« first day (368 days earlier)      last day (36 days later) » 

3:18 AM
0
Q: Why don't languages do automatic pimpl?

Tom HuntingtonI just profiled my template instantiations with https://github.com/microsoft/vcperf A lot of time is spent instantiating private members with types from the standard library templates std::map, std::tuple, std::variant, std::span.
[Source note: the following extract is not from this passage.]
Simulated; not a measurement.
{"formula": "SrCa7Mn5Ti3O22", "space_group": "P1", "property": "relaxed structure and formation energy", "method": {"name": "r²SCAN+U (U = 1.7 eV on Mn and 1.4 eV on Ti)", "program": "dft", "known_error": "On oxides and halides with a U in our tests, it missed measured formation enthalpies by 0.03 eV per atom and volumes by 1% on average. Its competing phases and elements may have used any of our builds. Put on one zero, their energies agreed within 0.13 meV per atom in nine of ten, but about one magnetic run in fifty ended in another state."}, "notes": ["A learned potential took the relaxation's first steps, and DFT finished it. No distortion of lower symmetry was looked for, except any that an order of spins or orbitals brings, so the crystal may be unstable against one.", "The hull is built from a list of measured and predicted phases of these elements, in the same method. Most of those were relaxed by a learned potential and then loosely by DFT, which in a few left the potential's cell as it was.", "The energies of the metals with a U, and of O₂, F₂ and Cl₂, each have a shift that is fitted to measured formation enthalpies.", "A label such as Ca1 counts that element's sites, in the structure's order.", "The formation energy is relative to fcc Sr (ferromagnetic in r²SCAN, unlike the real metal; the moments lower that metal by about 8 meV per Sr atom), fcc Ca, Mn's fitted energy, Ti's fitted energy and O₂'s fitted energy.", "In our tests on oxides, the gap in r²SCAN with a U missed measured ones by 0.5 eV on average, and was about as often too wide as too narrow.", "r²SCAN+U can choose the wrong magnetic order, or give one to a crystal that really has none."], "caution": "Some of these results are doubtful; see the notes after them.", "structure": {"cell": {"a": 7.619, "b": 7.714, "c": 7.616, "alpha": 89.3, "beta": 89.56, "gamma": 89.99}, "sites": [["Sr", "1a", -0.0004, -0.0119, -0.0072], ["Ca", "1a", 0.0095, 0.9478, 0.5035], ["Ca", "1a", 0.5098, 0.4701, 0.9501], ["Ca", "1a", 0.5206, 0.498, 0.478], ["Ca", "1a", 0.5193, 0.9777, 0.4582], ["Ca", "1a", 0.519, 0.9743, 0.9768], ["Ca", "1a", 0.9714, 0.4613, 0.9707], ["Ca", "1a", 0.9836, 0.4415, 0.5077], ["Mn", "1a", 0.2685, 0.1972, 0.7303], ["Mn", "1a", 0.7537, 0.217, 0.7284], ["Mn", "1a", 0.7569, 0.7128, 0.7325], ["Mn", "1a", 0.7561, 0.2301, 0.2375], ["Mn", "1a", 0.7625, 0.7364, 0.2338], ["Ti", "1a", 0.2516, 0.6914, 0.2327], ["Ti", "1a", 0.2569, 0.2401, 0.2459], ["Ti", "1a", 0.2622, 0.7122, 0.7316], ["O", "1a", 0.0038, 0.6853, 0.6978], ["O", "1a", 0.0043, 0.231, 0.2002], ["O", "1a", 0.0094, 0.2352, 0.7545], ["O", "1a", 0.0433, 0.8064, 0.2515], ["O", "1a", 0.2245, 0.9485, 0.7663], ["O", "1a", 0.2261, 0.6351, 0.9908], ["O", "1a", 0.2313, 0.4675, 0.3159], ["O", "1a", 0.2438, 0.1135, 0.4458], ["O", "1a", 0.3022, 0.7398, 0.4922], ["O", "1a", 0.2993, 0.1775, 0.0176], ["O", "1a", 0.3063, 0.4392, 0.7036], ["O", "1a", 0.4807, 0.7554, 0.1975], ["O", "1a", 0.5127, 0.7386, 0.779], ["O", "1a", 0.5146, 0.2601, 0.2812], ["O", "1a", 0.5207, 0.1403, 0.7134], ["O", "1a", 0.7212, 0.4642, 0.703], ["O", "1a", 0.7258, 0.2491, 0.9836], ["O", "1a", 0.7326, 0.7638, 0.4854], ["O", "1a", 0.7283, 0.9908, 0.2042], ["O", "1a", 0.7825, 0.4853, 0.268], ["O", "1a", 0.7934, 0.7149, 0.9833], ["O", "1a", 0.7999, 0.1782, 0.4849]], "relaxed_in": "r²SCAN+U (U = 1.7 eV on Mn and 1.4 eV on Ti)", "before_relaxation": {"source": "a calculated one from the Alexandria database", "space_group": "P1", "cell": {"a": 7.656, "b": 7.783, "c": 7.909, "alpha": 88.66, "beta": 89.41, "gamma": 89.8}, "sites": [["Sr", "1a", 0, 0, 0], ["Ca", "1a", 0.0113, 0.9399, 0.4995], ["Ca", "1a", 0.4941, 0.4521, 0.9412], ["Ca", "1a", 0.5155, 0.5058, 0.4703], ["Ca", "1a", 0.5226, 0.9857, 0.4542], ["Ca", "1a", 0.524, 0.971, 0.9815], ["Ca", "1a", 0.9694, 0.465, 0.9674], ["Ca", "1a", 0.9893, 0.4379, 0.5065], ["Mn", "1a", 0.266, 0.1928, 0.728], ["Mn", "1a", 0.752, 0.2221, 0.7267], ["Mn", "1a", 0.7536, 0.7059, 0.7335], ["Mn", "1a", 0.7579, 0.2413, 0.2396], ["Mn", "1a", 0.7622, 0.7424, 0.2338], ["Ti", "1a", 0.2493, 0.686, 0.2199], ["Ti", "1a", 0.2584, 0.2435, 0.2475], ["Ti", "1a", 0.2623, 0.7122, 0.7245], ["O", "1a", 0.0031, 0.6718, 0.6962], ["O", "1a", 0.008, 0.2427, 0.1979], ["O", "1a", 0.0095, 0.2417, 0.7594], ["O", "1a", 0.0465, 0.8084, 0.2494], ["O", "1a", 0.2129, 0.9451, 0.7679], ["O", "1a", 0.2262, 0.6219, 0.9967], ["O", "1a", 0.2342, 0.4708, 0.324], ["O", "1a", 0.2398, 0.1175, 0.444], ["O", "1a", 0.3022, 0.7441, 0.5006], ["O", "1a", 0.3034, 0.1756, 0.0248], ["O", "1a", 0.3096, 0.4364, 0.7017], ["O", "1a", 0.4767, 0.7576, 0.2053], ["O", "1a", 0.5079, 0.731, 0.7884], ["O", "1a", 0.5125, 0.267, 0.2832], ["O", "1a", 0.52, 0.1317, 0.7147], ["O", "1a", 0.7148, 0.461, 0.6987], ["O", "1a", 0.7249, 0.2436, 0.9685], ["O", "1a", 0.7293, 0.7688, 0.4977], ["O", "1a", 0.729, 0.9886, 0.2073], ["O", "1a", 0.7846, 0.4967, 0.2736], ["O", "1a", 0.7976, 0.7282, 0.9718], ["O", "1a", 0.8019, 0.1728, 0.4987]]}}, "values": {"formation_energy_eV_per_atom": -2.866, "energy_above_hull_meV_per_atom": 94, "band_gap_eV": 0.47, "gap_is_direct": false, "least_direct_gap_eV": 0.64, "density_g_per_cm3": 4.22, "volume_Å3_per_atom": 11.78, "magnetic_order": "ferrimagnetic", "kind_of_order_is_decided_in_this_method": true, "net_moment_μB_per_formula_unit": 11.0, "dimensions_of_bonding": 3, "is_polar": true, "nearest_neighbours_Å": {"Ti–O": 1.8, "Mn–O": 1.88, "Ca–O": 2.23, "Sr–O": 2.43}, "neighbours": {"Sr": "8 O at 2.43 to 2.90 Å [2 more O at 3.22 to 3.26 Å]", "Ca1 and Ca5": "8 O at 2.23 to 2.94 Å [more O from 3.15 Å]", "Ca2": "11 O at 2.38 to 3.21 Å, 3 Mn (1 at 3.11, 1 at 3.19 and 1 at 3.28 Å) and 1 Ti at 3.13 Å [1 more O at 3.49 Å]", "Ca3": "9 O at 2.32 to 2.97 Å [2 more O at 3.26 to 3.27 Å]", "Ca4": "9 O (8 at 2.32 to 2.66 and 1 at 3.04 Å) [1 more O at 3.24 Å]", "Ca6": "8 O at 2.37 to 2.80 Å [3 more O at 3.26 to 3.34 Å]", "Ca7": "8 O (6 at 2.38 to 2.49 and 2 at 2.87 to 2.89 Å) [1 more O at 3.14 Å]", "Mn1 and Mn5": "6 O at 1.90 to 2.28 Å [MnO₆ octahedron, uneven bonds, angles 78 to 102°]", "Mn2 and Mn3": "5 O at 1.88 to 1.97 Å [MnO₅ square pyramid]", "Mn4": "6 O at 1.88 to 2.00 Å [MnO₆ octahedron, angles 85 to 95°]", "Ti1 and Ti2": "5 O at 1.80 to 2.06 Å [TiO₅ trigonal bipyramid]", "Ti3": "6 O at 1.86 to 2.15 Å [TiO₆ octahedron, uneven bonds, angles 81 to 97°]", "O1": "1 Mn at 1.91 Å, 1 Ti at 2.00 Å (Mn–O–Ti 160°) and 3 Ca (1 at 2.39, 1 at 2.49 and 1 at 2.70 Å)", "O2": "1 Mn at 1.91 Å, 1 Ti at 1.96 Å (Mn–O–Ti 161°), 1 Sr at 2.47 Å and 2 Ca at 2.49 and 2.87 Å", "O3": "2 Mn at 1.96 and 2.00 Å (163° apart), 3 Ca (1 at 2.43, 1 at 2.46 and 1 at 2.94 Å) and 1 Sr at 2.62 Å", "O4": "1 Ti at 1.82 Å, 1 Mn at 2.21 Å, 1 Ca at 2.23 Å and 1 Sr at 2.43 Å", "O5": "1 Ti at 1.87 Å, 1 Mn at 1.96 Å (Ti–O–Mn 155°), 1 Sr at 2.44 Å and 2 Ca at 2.60 and 2.78 Å", "O6 and O7": "2 Ti at 1.84 to 2.07 Å (142 to 147° apart) and 2 Ca at 2.37 to 2.55 Å", "O8": "1 Ti at 1.80 Å, 2 Ca at 2.23 and 2.35 Å and 1 Mn at 2.28 Å", "O9": "2 Ti at 1.86 and 2.06 Å (153° apart) and 3 Ca (1 at 2.48, 1 at 2.50 and 1 at 2.75 Å)", "O10": "1 Ti at 1.84 Å, 1 Mn at 2.21 Å, 2 Ca at 2.32 and 2.81 Å and 1 Sr at 2.72 Å", "O11 and O14": "1 Mn at 1.88 to 1.90 Å, 1 Ti at 1.99 to 2.15 Å and 3 Ca (2 at 2.38 to 2.55 and 1 at 2.89 to 2.98 Å)", "O12": "1 Ti at 1.83 Å, 1 Mn at 2.17 Å and 4 Ca (1 at 2.38, 1 at 2.66 and 2 at 2.92 Å)", "O13": "1 Mn at 1.90 Å, 1 Ti at 1.96 Å (Mn–O–Ti 155°) and 4 Ca (2 at 2.38 to 2.43 and 2 at 2.97 to 3.04 Å)", "O15": "2 Mn at 1.88 and 1.97 Å (148° apart) and 2 Ca at 2.33 and 2.37 Å", "O16": "2 Mn at 1.93 and 1.95 Å (160° apart) and 4 Ca (3 at 2.32 to 2.49 and 1 at 2.80 Å)", "O17": "2 Mn at 1.95 and 1.97 Å (163° apart), 3 Ca (1 at 2.38, 1 at 2.49 and 1 at 2.64 Å) and 1 Sr at 2.90 Å", "O18 and O22": "2 Mn at 1.91 to 1.95 Å (151 to 158° apart) and 3 Ca at 2.32 to 2.65 Å", "O19": "2 Mn at 1.88 and 1.99 Å (160° apart), 2 Ca at 2.37 and 2.50 Å and 1 Sr at 2.61 Å", "O20": "2 Mn at 1.96 and 2.00 Å (162° apart) and 4 Ca (3 at 2.41 to 2.68 and 1 at 3.21 Å)", "O21": "2 Mn at 1.93 Å (164° apart), 3 Ca (1 at 2.38, 1 at 2.88 and 1 at 2.89 Å) and 1 Sr at 2.63 Å"}, "shortest_distances_of_other_pairs_Å": {"Ca–Mn": 2.96, "Sr–Mn": 3.2, "Sr–Ti": 3.39, "Ti–Ti": 3.48, "Ca–Ca": 3.52, "Sr–Ca": 3.66, "Mn–Mn": 3.7, "Mn–Ti": 3.7}, "lowest_mixture_of_other_formulas": [{"formula": "CaMn2O4", "space_group": "Pbcm", "share_of_atoms": 0.368, "formation_energy_eV_per_atom": -2.469}, {"formula": "CaTiO3", "space_group": "Pnma", "share_of_atoms": 0.263, "formation_energy_eV_per_atom": -3.455, "structure_is_from": "the Materials Project"}, {"formula": "Ca2MnO4", "space_group": "I4_1/acd", "share_of_atoms": 0.184, "formation_energy_eV_per_atom": -2.784, "structure_is_from": "the Materials Project"}, {"formula": "SrTiO3", "space_group": "I4/mcm", "share_of_atoms": 0.132, "formation_energy_eV_per_atom": -3.459, "structure_is_from": "the Materials Project"}, {"formula": "CaO", "space_group": "Fm-3m", "share_of_atoms": 0.053, "formation_energy_eV_per_atom": -3.293, "structure_is_from": "the Materials Project"}], "energy_above_that_mixture_meV_per_atom": 94}, "notes_on_the_results": {"notes": ["Through its 8 O, Sr shares faces with 2 Ca and 3 Mn, edges with 2 Ca, 1 Mn and 1 Ti, and corners with 8 Ca, 1 Mn and 2 Ti. Through its 8 to 11 O, each Ca shares faces with 0 to 1 Sr, 0 to 5 Ca, 1 to 5 Mn and 0 to 2 Ti, edges with 0 to 1 Sr, 0 to 4 Ca, 0 to 3 Mn and 1 to 3 Ti, and corners with 0 to 3 Sr, 5 to 8 Ca, 0 to 2 Mn and 0 to 2 Ti. Through its 5 to 6 O, each Mn shares faces with 0 to 1 Sr and 3 to 4 Ca, edges with 0 to 1 Sr and 2 to 4 Ca, and corners with 0 to 1 Sr, 0 to 2 Ca, 2 to 5 Mn (Mn–O–Mn 148 to 164°) and 0 to 4 Ti. Through its 5 O, Ti1 shares a face with 1 Ca, edges with 3 Ca, and corners with 1 Sr, 3 Ca, 2 Mn and 3 Ti (Ti–O–Ti 142 to 153°). Through its 5 O, Ti2 shares edges with 1 Sr and 4 Ca, and corners with 3 Ca, 4 Mn and 1 Ti (Ti–O–Ti 142°). Through its 6 O, Ti3 shares faces with 3 Ca, edges with 4 Ca, and corners with 1 Sr, 4 Mn and 2 Ti (Ti–O–Ti 147 to 153°).", "No other structure of this formula was found to lie lower.", "Against the structure on which the magnetic orders were first compared, the lowest one's relaxation strains the crystal by up to 1.3% and shifts atoms by up to 0.09 Å.", "Occupations of the d shells' natural orbitals, out of 1 for each spin, with U = 1.7 eV on Mn and 1.4 eV on Ti: Mn1, majority 1.00, 0.99 × 2, 0.97, 0.47 and minority 0.24, 0.13, 0.09, 0.08, 0.07; Mn2, majority 1.00, 0.99 × 2, 0.92, 0.47 and minority 0.25, 0.20, 0.11 × 2, 0.09; Mn3, majority 0.99 × 3, 0.93, 0.43 and minority 0.26, 0.20, 0.11 × 2, 0.10; Mn4, majority 0.99 × 3, 0.54, 0.49 and minority 0.30, 0.28, 0.14, 0.13, 0.12. Other sites are left out.", "The electrons with a U may settle in several states, and this is the lowest that a search found in this cell.", "The band gap is indirect, from the zone-boundary point k = (0, 0.5, 0.5) to Γ. Both edges of the gap belong to the majority spin. The least direct gap within one spin lies at the zone-boundary point k = (0.5, 0, 0). Here k is in the reciprocal axes of the conventional cell."]}, "run_times": {"relaxation_and_ground_state": ["The learned potential PET-OMat, first guess at the structure, which DFT may not use (38 atoms): 16 s on 4 vCPUs (AMD EPYC).", "r²SCAN+U single point, 61 runs (spin-polarised): from 16 s (38 atoms, 16 k-points, light settings) to 4.0 min (38 atoms, 200 k-points) on 16 vCPUs, summing to 90 min.", "r²SCAN+U search for the lowest filling of the orbitals, 2 runs (38 atoms, 8 k-points, spin-polarised, light settings): 14 to 28 s each on 16 vCPUs (AMD EPYC).", "r²SCAN+U relaxation, 8 runs (spin-polarised): from 2.5 min (38 atoms, 48 k-points, 9 steps) to 6.3 min (76 atoms, 24 k-points, 11 steps) on 16 vCPUs (AMD EPYC), summing to 38 min.", "r²SCAN+U single point with band energies, 2 runs (38 atoms, 96 k-points, spin-polarised): 2.8 min (bands at 51 k-points) and 4.4 min (bands at 176 k-points) on 16 vCPUs (AMD EPYC).", "Together these used 36 vCPU-hours."]}}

But there is a simple way to avoid this with the placement-new pim...

 
 
2 hours later…
5:15 AM
'placement new pimpl' should be called 'impl'
or maybe just 'padding'
 
 
5 hours later…
10:27 AM
fair
 
 
12 hours later…
10:26 PM
ocaml's polymorphic variants are way nicer then I was expecting
they're really handy for error propagation if you mix them with result and let*/let+
 
10:47 PM
there's no better way to error handle then weird CPS-like program transforms
 
10:57 PM
oh, there's let*/let+ in ocaml now?
 
as far as I know they started in ocaml, where have you seen them?
oh huh ok, they've only been in there since 2019, later then I thought
 
my ocaml is a bit old
 
fair
 
* and + for working with monads and applicative functors...
 
you can customize the type, but i use
let* : (a, b) result -> (a -> (c, b) result) -> (c, b) result
let+ : (a, b) result -> (a -> c) -> (c, b) result
quite handy
 
11:01 PM
this page needs one example
oh, I missed it
 
yeah i was about to say haha
the and functions confuse me, but the let ones are fairly simple
pretty much just CPS magic
 
for error propagation... you could just throw and catch? unless you miss haskell
 
doesn't account for the possibility of catching multiple errors at once, which is what i'm going for
(context: making a compiler)
imagine a compiler where you had to fix one name error at the top of a file in order to be able to see another one two lines down :P
also exceptions aren't tracked in types, which is kinda icky
 
11:20 PM
I thought you were using polymorphic variants because, just like non-checked exceptions, they never limit you to a fixed set of allowed errors in each function?
 
yep
but polymorphic variants are tracked in function signatures
 
oh... true
useful as documentation
 
let does_weird_stuff t =
    if t then `One 1 else `Two true

does_weird_stuff : bool -> [< `One of int | `Two of bool ]
yeah
 
then you have to find the right balance of, using inference to not have to update everything when adding a new error, vs not understanding the code anymore and getting awful type error messages because everything is inferred
 
mhm
generally i'm annotating like (concrete, 'a) result
so only the errors are inferred
which seems to work so far
something i will say is that let*/let+ generate awful errors
 
11:28 PM
@blueberry cool. I never realized it was that simple
 
yeah it's pretty neat
 
11:44 PM
typing paradigm: half-explicit
 

« first day (368 days earlier)      last day (36 days later) »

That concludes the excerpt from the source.